From the FT this morning:

"The third [ETF being launched] resembles a traditional hedge fund offering a “long-short” strategy, buying stocks of companies active in online retailing while betting against bricks-and-mortar chains. All three will track bespoke indices managed by ProShares."

https://www.ft.com/content/dea75884-65bc-11e7-9a66-93fb352ba1fe

It would be a fun exercise to match this strategy on Quantopian.

7 responses

What data source would you use to determine whether a stock is primarily brick and mortar vs online?

You could divide land and improvements by total revenue, think the value would be higher for brick and mortar retailers. They might be selling their stores and leasing them back though.

Here's their SEC filing for the fund. I'm not sure but I suspect they will need to publish the composition or methodology of the index. I suspect this will be straightforward to implement in Quantopian, at least approximately.

https://www.sec.gov/Archives/edgar/data/1174610/000119312517224197/d416133d485apos.htm#toc416133_4

@atiredmachine You could look at book to market ratio (the traditional value factor).
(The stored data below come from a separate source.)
DFT results

Compound; Case; Method; Remark; E_vac(modified) − E_vac(unmodified), each relative to the potential deep in the slab [eV]
Si(100)-(2×1), with one H on each dimer atom, after replacing 0.8 H per nm² by Br; 1.18 nm² cell; r2SCAN+rVV10; this method missed its lab check on level shifts; 0.21
α-quartz SiO2(0001) with 9.7 geminal silanols per nm², after replacing 0.7 OH per nm² by Cl; 1.44 nm² cell; HSE06//r2SCAN+rVV10; -; -0.01
initially bare Si0.5Ge0.5(100), with buckled dimers (p(2×2)), after adsorbing 4.9 HCl per nm²; periodic surface cell, 1.23 nm² in area; HSE06//r2SCAN+rVV10; "a rebuilt layer, which a real surface needn't reach; one random arrangement of the alloy; r2SCAN+rVV10 missed its lab check on level shifts"; 0.38
initially clean w-ZnO(10-10) after exchanging 4.5 O per nm² for 2 Br each; periodic surface cell, 1.34 nm² in area; RPBE//r2SCAN+rVV10; a rebuilt layer, which a real surface needn't reach; 0.67
initially bare ZrO2(-111) (monoclinic phase), 10.5 O/nm² exchanged, 2 F in for every O out; periodic surface cell, 1.33 nm² in area; rev-vdW-DF2//r2SCAN+rVV10; a rebuilt layer, which a real surface needn't reach; 1.87
β-Si3N4 (10-10) facet taken from the bare state to a loading of 1.5 adsorbed HF per nm²; periodic surface cell, 1.32 nm² in area; rev-vdW-DF2//r2SCAN+rVV10; a rebuilt layer, which a real surface needn't reach; -0.31
initially bare rutile TiO2(110), after adsorbing 1.7 HCl per nm²; 1.15 nm² cell; rev-vdW-DF2//r2SCAN+rVV10; sensitive to the slab's thickness; 0.19
initially bare MgO(100) surface at HBr coverage of 2.8 nm⁻²; periodic surface cell, 1.41 nm² in area; HSE06//r2SCAN+rVV10; a rebuilt layer, which a real surface needn't reach; 1.99
fluorinated α-Al2O3(0001), with 15.3 bridging F per nm², after replacing 2.2 O per nm² by 2 F each; 1.37 nm² cell; rev-vdW-DF2//r2SCAN+rVV10; a rebuilt layer, which a real surface needn't reach; 0.57
initially bare monoclinic HfO2(-111), after adsorbing 6.9 HCl per nm²; 1.31 nm² cell; HSE06//r2SCAN+rVV10; a rebuilt layer, which a real surface needn't reach; 1.51
initially bare AlN(10-10) surface at HF coverage of 2.2 nm⁻²; periodic surface cell, 0.93 nm² in area; r2SCAN+rVV10; -; 0.81
rearranged form of bare β-Ga2O3(010), after replacing 7.3 O per nm² by S; periodic surface cell, 1.37 nm² in area; rev-vdW-DF2//r2SCAN+rVV10; a rebuilt layer, which a real surface needn't reach; -0.70
Cl-covered InP(110) at a coverage of 16.3 Cl atoms/nm², starting from the clean surface; periodic surface cell, 1.47 nm² in area; r2SCAN+rVV10; "a rebuilt layer, which a real surface needn't reach; this method missed its lab check on level shifts"; 1.47
fluorinated rutile SnO2(110), with 4.7 terminal F and 4.7 bridging F per nm², after adsorbing 6.2 HF per nm²; 1.29 nm² cell; HSE06//r2SCAN+rVV10; "a rebuilt layer, which a real surface needn't reach; sensitive to the slab's thickness"; -1.35
initially clean amorphous InGaZnO4 with 7.7 O atoms per nm² each replaced by 2 F; periodic surface cell, 1.16 nm² in area; rev-vdW-DF2//r2SCAN+rVV10; "a rebuilt layer, which a real surface needn't reach; one patch of a glass that a learned potential made"; 1.20
initially bare GaAs(110) surface at HF coverage of 4.4 nm⁻²; periodic surface cell, 1.35 nm² in area; RPBE//r2SCAN+rVV10; r2SCAN+rVV10 missed its lab check on level shifts; 1.07
H adsorbed on clean Ge(100)-p(2×2) with tilted dimers, 9.4 atoms/nm²; periodic surface cell, 1.28 nm² in area; HSE06//r2SCAN+rVV10; "a rebuilt layer, which a real surface needn't reach; r2SCAN+rVV10 missed its lab check on level shifts"; -0.13
initially bare bixbyite Y2O3(111), after adsorbing 6.2 HF per nm²; 1.94 nm² cell; RPBE//r2SCAN+rVV10; a rebuilt layer, which a real surface needn't reach; -1.06
a rearranged form of hydroxylated hexagonal La2O3(0001), with OH, after replacing 10.0 OH per nm² by Br; 1.20 nm² cell; RPBE//r2SCAN+rVV10; a rebuilt layer, which a real surface needn't reach; 2.27
initially bare α-MoO3(010), after adsorbing 10.8 HF per nm²; 1.29 nm² cell; HSE06//r2SCAN+rVV10; "a rebuilt layer, which a real surface needn't reach; the slab may be too thin"; -0.56
hydroxyl-covered (111) facet of bixbyite-structured In2O3 carrying 3.4 bridged OH groups per square nanometer, after taking up 2.3 HF per square nanometer; periodic surface cell, 1.78 nm² in area; HSE06//r2SCAN+rVV10; a rebuilt layer, which a real surface needn't reach; 1.21
4H-SiC(0001), with one H on each top Si atom, after replacing 1.0 H per nm² by F; periodic surface cell, 0.98 nm² in area; rev-vdW-DF2//r2SCAN+rVV10; "on the hexagonally stacked one of this polytype's two terraces; r2SCAN+rVV10 missed its lab check on level shifts"; 0.18
monolayer MoS2, after replacing 11.5 S per nm² by F; 1.40 nm² cell; RPBE//r2SCAN+rVV10; -; -0.49
formerly bare GaN(10-10) after exchanging 4.1 N per nm² for Cl at 3 Cl per N; periodic surface cell, 0.99 nm² in area; RPBE//r2SCAN+rVV10; a rebuilt layer, which a real surface needn't reach; 1.59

I suspect the online retailers will be low value, and traditional retailers will be relatively good value.

Looks like book value yield and tangible book value per share both show up under valuation ratios. Tangible book value yield might be a useful metric.

This ETF has now been released as of a few weeks ago.

I recreated in in Quantopian to see how the strategy/index performs historically.

My conclusion after studying this ETF is that their criteria for index inclusion is quite poor. For example, they don't differentiate between healthy, growing brick and mortar retailers with a big moat and ones drowning in debt and closing stores.

The strategy isn't a good fit for the Q Fund since it's not sector-neutral. It's also very high volatility. Also the types of improvements to the strategy that I think would be necessary to make it a winning strategy are hard to implement with the Quantopian framework.